> _Requirement_: Locate, in the data below, the line that contains "[rVV10] C10H6I2N2O4 (P-1)" and the line that contains "[MS-B86bl] C23H12F3NO6Se4 (P-1), in"; reproduce exactly those two lines and every line between them, nothing more.

> _Records for the task_:
DFT (r2SCAN) predicts that Sc3Rh [Pnma] has an imaginary part of the dielectric constant due to interband transitions at 3 eV of 14 and an imaginary part of the dielectric constant due to interband transitions at 5 eV of 6.1.
r2SCAN+rVV10 gives In5Bi3 [I4/mcm] an imaginary part of the dielectric constant due to interband transitions at 0.5 eV of 187, an imaginary part of the dielectric constant due to interband transitions at 0.75 eV of 146, an imaginary part of the dielectric constant due to interband transitions at 1 eV of 101, an imaginary part of the dielectric constant due to interband transitions at 1.25 eV of 71, an imaginary part of the dielectric constant due to interband transitions at 1.5 eV of 54 and an imaginary part of the dielectric constant due to interband transitions at 2 eV of 26.
DFT (r2SCAN) gives Pd5AgBi2 [I4/mmm] an imaginary part of the dielectric constant due to interband transitions at 0.5 eV of 38, an imaginary part of the dielectric constant due to interband transitions at 0.75 eV of 45, an imaginary part of the dielectric constant due to interband transitions at 1 eV of 44, an imaginary part of the dielectric constant due to interband transitions at 1.25 eV of 35, an imaginary part of the dielectric constant due to interband transitions at 1.5 eV of 26 and an imaginary part of the dielectric constant due to interband transitions at 2 eV of 24.
DFT (r2SCAN) predicts that Nb2Ni2Pt [P4/mbm] has an imaginary part of the dielectric constant due to interband transitions at 3 eV of 29 and an imaginary part of the dielectric constant due to interband transitions at 5 eV of 11.
DFT (r2SCAN) gives Ta5W4 [I4/mmm] an imaginary part of the dielectric constant due to interband transitions at 3 eV of 19 and an imaginary part of the dielectric constant due to interband transitions at 5 eV of 17.
DFT (r2SCAN) predicts that Ba2Ag3In4Al [P-4m2] has an imaginary part of the dielectric constant due to interband transitions at 3 eV of 9.6 and an imaginary part of the dielectric constant due to interband transitions at 5 eV of 4.7.
DFT (r2SCAN) predicts that Ru6ZnSi5 [Immm] has an imaginary part of the dielectric constant due to interband transitions at 0.5 eV of 30, an imaginary part of the dielectric constant due to interband transitions at 0.75 eV of 9.2, an imaginary part of the dielectric constant due to interband transitions at 1 eV of 4.3, an imaginary part of the dielectric constant due to interband transitions at 1.25 eV of 2.6, an imaginary part of the dielectric constant due to interband transitions at 1.5 eV of 3.2 and an imaginary part of the dielectric constant due to interband transitions at 2 eV of 7.2.
DFT (r2SCAN) gives HoPd2Ge [Pnma] an imaginary part of the dielectric constant due to interband transitions at 3 eV of 12 and an imaginary part of the dielectric constant due to interband transitions at 5 eV of 7.3.
DFT (r2SCAN) predicts that YZrZn [Cmcm] has an imaginary part of the dielectric constant due to interband transitions at 3 eV of 14 and an imaginary part of the dielectric constant due to interband transitions at 5 eV of 5.7.
DFT (r2SCAN) gives Y4Ag3 [I4/mmm] an imaginary part of the dielectric constant due to interband transitions at 0.5 eV of 37, an imaginary part of the dielectric constant due to interband transitions at 0.75 eV of 24, an imaginary part of the dielectric constant due to interband transitions at 1 eV of 22, an imaginary part of the dielectric constant due to interband transitions at 1.25 eV of 22, an imaginary part of the dielectric constant due to interband transitions at 1.5 eV of 20 and an imaginary part of the dielectric constant due to interband transitions at 2 eV of 14.
r2SCAN+rVV10 gives MgAlC [R-3m] an imaginary part of the dielectric constant due to interband transitions at 0.5 eV of 6.4, an imaginary part of the dielectric constant due to interband transitions at 0.75 eV of 34, an imaginary part of the dielectric constant due to interband transitions at 1 eV of 24, an imaginary part of the dielectric constant due to interband transitions at 1.25 eV of 11, an imaginary part of the dielectric constant due to interband transitions at 1.5 eV of 7.8 and an imaginary part of the dielectric constant due to interband transitions at 2 eV of 5.6.
DFT (r2SCAN) gives Co3InSn2 [P6/mmm] an imaginary part of the dielectric constant due to interband transitions at 3 eV of 13 and an imaginary part of the dielectric constant due to interband transitions at 5 eV of 13.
[r2SCAN+rVV10] C26H18N4Ni (Cmc21), P = 4.5 GPa: hole mass (harmonic mean over directions) = 1.833 m_e
[DFT-r2SCAN] ZrTiPt2Si2 (R3m): hole mass (harmonic mean over directions) = 0.580 m_e, shear modulus (Hill average) = 72.59 GPa, Young's modulus (Hill average) = 190.9 GPa, elastic constant C11 = 280.7 GPa, elastic constant C12 = 121.5 GPa
[DFT-r2SCAN] BaSrHf2O6 (R3m), on the lattice of BaSrTi2O6 (remark: doubtful): hole mass (harmonic mean over directions) = 1.145 m_e
[r2SCAN+D3(BJ)] xenon difluoride (XeF2) (I4/mmm), +0.75% [001] uniaxial strain: hole mass (harmonic mean over directions) = 1.519 m_e
[DFT-PBEsol] ScInC3N6 (Cm) (remark: doubtful): hole mass (harmonic mean over directions) = 1.393 m_e
[r2SCAN+rVV10] ordered KTa0.5Nb0.5O3 (Imm2) (remark: doubtful): hole mass (harmonic mean over directions) = 1.502 m_e
[DFT-PBEsol] Pb2STe (R3m), +1% biaxial strain in the (0001) plane: hole mass (harmonic mean over directions) = 0.117 m_e, energy relative to the unstrained cell = 1.248 meV/atom, mean in-plane stress, positive in tension = 0.699 GPa
[rVV10] C10H6I2N2O4 (P-1) (remark: doubtful): hole mass (harmonic mean over directions) = 3.486 m_e
[DFT-HSE06] Sr2CaNP (Imma): hole mass (harmonic mean over directions) = 0.366 m_e
[MS-B86bl] C23H12F3NO6Se4 (P-1), in the unit cell of C23H12F3NO6S4: hole mass (harmonic mean over directions) = 3.103 m_e
[r2SCAN+D3(BJ)-ATM] C8H20Cl4Se2Sn (P21/c), P = 1 GPa (remark: doubtful): hole mass (harmonic mean over directions) = 2.675 m_e
[DFT-r2SCAN] Ta4Ir5Sb5 (I-4): hole mass (harmonic mean over directions) = 0.725 m_e
[DFT-r2SCAN] ordered Hg0.25Zn0.75S0.25Se0.75 (Cm), +2.4% (001) biaxial strain, out-of-plane dimension fixed: hole mass (harmonic mean over directions) = 0.244 m_e, energy relative to the unstrained cell = 11.06 meV/atom, mean in-plane stress, positive in tension = 3.095 GPa
[DFT-PBEsol] SrGaTaO5 (C2/c), -0.75% uniaxial strain along [010]: hole mass (harmonic mean over directions) = 2.530 m_e, energy relative to the unstrained cell = 0.518 meV/atom, uniaxial stress, positive in tension = -1.463 GPa
[DFT-r2SCAN] Mg8SeTe7 (Fmm2), +1.5% biaxial strain in the (100) plane, other dimensions held: hole mass (harmonic mean over directions) = 0.750 m_e, energy relative to the unstrained cell = 3.984 meV/atom, mean in-plane stress, positive in tension = 1.277 GPa
[MS1] ordered Cu2CaSi0.5Ge0.5S4 (Amm2): hole mass (harmonic mean over directions) = 0.895 m_e
[DFT-PBEsol] orthorhombic tantalum(V) nitride, +3% [001] uniaxial strain: hole mass (harmonic mean over directions) = 0.519 m_e, energy relative to the unstrained cell = 10.76 meV/atom, uniaxial stress, positive in tension = 8.993 GPa
[LMBJ] Mg3Al2O6 (R3m) (remark: doubtful): hole mass (harmonic mean over directions) = 4.600 m_e
[DFT-r2SCAN] WO3 (Pm-3m) (remark: doubtful): hole mass (harmonic mean over directions) = 1.654 m_e
[DFT-PBEsol] ZnGe2O5 (P-1): hole mass (harmonic mean over directions) = 2.571 m_e
[AK13] thortveitite-type indium disilicate, (010)-plane biaxial strain: -4.5% (remark: doubtful): hole mass (harmonic mean over directions) = 2.950 m_e
[DFT-PBEsol] ordered PbMg3Se2Te1.5S0.5 (Fmm2), (001)-plane biaxial strain: -3% (remark: doubtful): hole mass (harmonic mean over directions) = 0.681 m_e
[DFT-PBEsol] wurtzite gallium arsenide, [0001], [1-100] shear strain component = +5.4%: hole mass (harmonic mean over directions) = 0.182 m_e, median energy of the optical transitions = 3.504 eV, energy relative to the unstrained cell = 6.950 meV/atom, shear stress = 1.784 GPa; vs experiment: unstrained GaAs (phase not stated): hole mass 0.082 m_e (smallest effective mass)
[rVV10] Pb5H10N2Te2 (C2/c), P = 6 GPa: hole mass (harmonic mean over directions) = 0.276 m_e
[r2SCAN+D3(BJ)] C14H24Sn2 (C2/m) (remark: doubtful): hole mass (harmonic mean over directions) = 2.570 m_e
[DFT-r2SCAN] CaZrPb2O6 (F-43m) (remark: doubtful): hole mass (harmonic mean over directions) = 1.527 m_e
[AK13] Ra2Sr2SiGe (P-4m2) (remark: doubtful): hole mass (harmonic mean over directions) = 0.783 m_e
[r2SCAN+rVV10] MoSeTe (Cm), (100)-plane biaxial strain: -1.5% (remark: doubtful): hole mass (harmonic mean over directions) = 0.980 m_e
[r2SCAN+rVV10] Ti2ZrSnS8 (P2/m): hole mass (harmonic mean over directions) = 0.688 m_e
[r2SCAN+D3(BJ)] ordered Ga0.5Al0.5Se (P-6m2): hole mass (harmonic mean over directions) = 0.401 m_e, shear modulus (Hill average) = 19.56 GPa, Young's modulus (Hill average) = 48.55 GPa, elastic constant C11 = 103.4 GPa, elastic constant C12 = 27.63 GPa
[r2SCAN+D3(BJ)] C3S8 (P-1), P = 1 GPa: hole mass (harmonic mean over directions) = 1.159 m_e
[r2SCAN+rVV10] SbAlO3 (Cm), in the unit cell of SbGaO3: hole mass (harmonic mean over directions) = 1.465 m_e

First-principles data

PBEsol run on tetragonal AgNa2AsSe4 (space group I-4, no. 82) finished: lowest optical phonon at the zone centre (negative if imaginary) = 14.91 cm⁻¹
PBEsol run on tetragonal K2BrClF2 (space group I4mm, no. 107) finished: volume = 22.6 Å³ per atom
PBEsol run on B1 CaO, uniaxial [110] strain of +1.6%, laterally clamped (remark: without LO-TO splitting) finished: highest zone-center phonon frequency = 279 cm⁻¹ [experiment: unstrained CaO (Fm-3m): highest zone-centre phonon = 311 cm⁻¹]
PBEsol run on tetragonal PtCs2F4Cl2 (space group I4/mmm, no. 139), ε_[001] = -2%, uniaxial (remark: without LO-TO splitting) finished: highest zone-center phonon frequency = 554 cm⁻¹
PET-OMat-S (machine-learned potential) run on tetragonal Ni2LuSi2 (space group I4/mmm, no. 139), ε_[100] = -2%, uniaxial (remark: without LO-TO splitting) finished: highest zone-center phonon frequency = 432 cm⁻¹
r2SCAN run on Sr2Ir3Ge (space group R-3m) finished: density of states within about 0.2 eV of the Fermi level = 0.594 states/eV per atom, Drude plasma energy (mean over directions) = 3.849 eV, Drude plasma energy (in the basal plane) = 3.769 eV, Drude plasma energy (along c) = 4.005 eV, resistivity times mean free path, ρλ (mean over directions) = 16.21 10⁻¹⁶ Ω m², resistivity times mean free path, ρλ (in the basal plane) = 16.26 10⁻¹⁶ Ω m²
PBEsol run on rhombohedral Ge5STe4 (space group R-3m, no. 166) finished: volume = 24.3 Å³ per atom
r2SCAN run on rhombohedral AgCsBr2 (space group R-3m, no. 166), lattice parameters set to RbAgBr2 values finished: mean distance to the nearest neighbour = 3.039 Å, mean distance from the Cs site to its 6 nearest neighbours = 3.442 Å
HSE06 run on InB3AsSb3 (space group P3m1) finished: volume = 20.6 Å³ per atom
MACE-MPA-0 (machine-learned potential) run on Ca2Mg2SiGe (space group Pmc21) finished: volume = 23.1 Å³ per atom
RS-DDH+SOC run on Na2Li2ZrO4 (space group C2/m) finished: theoretical smallest direct gap = 6.378 eV
vdW-DF3-opt1 run on Au3Cu (space group P63/mmc) finished: volume = 15.9 Å³ per atom [experiment: Au3Cu (Pm-3m): volume = 17.07 Å³/atom (diffraction)]
rVV10 run on tetragonal GaInAg2 (space group P4/mmm, no. 123), lattice parameters set to Mg2InGa values finished: density of states within about 0.2 eV of the Fermi level = 0.390 states/eV per atom
HSE06 run on trigonal Ni3Pt5Ir (space group P31m, no. 157) finished: formation energy = -0.30 eV per atom
r2SCAN run on monoclinic PbSnBaO3 (space group Cc, no. 9) (remark: doubtful) finished: mean electron effective mass = 0.70 electron masses
PET-MAD-S 1.6 (machine-learned potential) run on hexagonal Al3CuAgLa (space group P-6m2, no. 187) finished: formation energy = -0.43 eV per atom
PBEsol run on BaCaIn2Al2Te8 (space group P422), -3% biaxial strain in the (001) plane finished: volume = 32.3 Å³ per atom
PBEsol run on trigonal Rb2CsAt3 (space group P-3m1, no. 164) finished: volume = 54.4 Å³ per atom
DD-RSH-CAM run on rhombohedral CdCN2 (space group R-3m, no. 166), +1.6% equibiaxial strain in (11-20) finished: theoretical smallest direct gap = 4.342 eV
PBEsol run on monoclinic Pb3Sn5Si2 (space group Cm, no. 8) finished: density of states within about 0.2 eV of the Fermi level = 0.138 states/eV per atom
HSE06 run on hexagonal InTlThF6 (space group P-6, no. 174) finished: volume = 17.9 Å³ per atom
HSE06 run on GaAlB2N4 (space group R3m), at 20 GPa finished: theoretical smallest direct gap = 5.343 eV
SOGGA11 run on K3AuSeS (space group R3c) finished: mean electronic relative permittivity = 3.367, long-wavelength refractive index (mean over directions) = 1.835, birefringence (extraordinary less ordinary index) = 0.297
LDA run on triclinic WMoO6 (space group P-1, no. 2) finished: hole mass (harmonic mean over directions) = 2.564 m_e
PBEsol+SOC run on rhombohedral PtRu (space group R-3m, no. 166) finished: density of states within about 0.2 eV of the Fermi level = 0.983 states/eV per atom
PBEsol+U run on rhombohedral Zn5CdMgO7 (space group R3m, no. 160) finished: volume = 11.5 Å³ per atom
LAK run on Cd5S3Te2 (space group I-4m2), -1.5% uniaxial strain along [001] finished: theoretical smallest direct gap = 1.184 eV
PBEsol run on Ta2CrRh9 (space group P-3m1) finished: volume = 13.9 Å³ per atom
PET-OMat-S+D3(BJ) (machine-learned potential) run on In7As4Sb3 (space group R3m) (remark: metallic, and in good metals electrons carry most of the heat; the lattice part leaves out scattering by electrons, so may be too high) finished: lowest optical phonon at the zone centre (negative if imaginary) = 17.77 cm⁻¹, mean lattice thermal conductivity at 300 K = 5.314 W/(m K), lattice thermal conductivity across the c axis at 300 K = 5.611 W/(m K), lattice thermal conductivity along the c axis at 300 K = 4.722 W/(m K), mean lattice thermal conductivity at 300 K with a single isotope of each element = 5.326 W/(m K)
PBEsol run on trigonal Ga2NiRh3 (space group P-3m1, no. 164) finished: elastic Debye temperature = 367.5 K
GLLB-SC run on orthorhombic BiSbO3 (space group Pna21, no. 33), ε_[100] = +1.5%, uniaxial finished: theoretical band gap = 4.21 eV
HSE06 run on monoclinic In2PSb (space group Cm, no. 8) finished: theoretical band gap = 0.48 eV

> _Expected output_:
[rVV10] C10H6I2N2O4 (P-1) (remark: doubtful): hole mass (harmonic mean over directions) = 3.486 m_e
[DFT-HSE06] Sr2CaNP (Imma): hole mass (harmonic mean over directions) = 0.366 m_e
[MS-B86bl] C23H12F3NO6Se4 (P-1), in the unit cell of C23H12F3NO6S4: hole mass (harmonic mean over directions) = 3.103 m_e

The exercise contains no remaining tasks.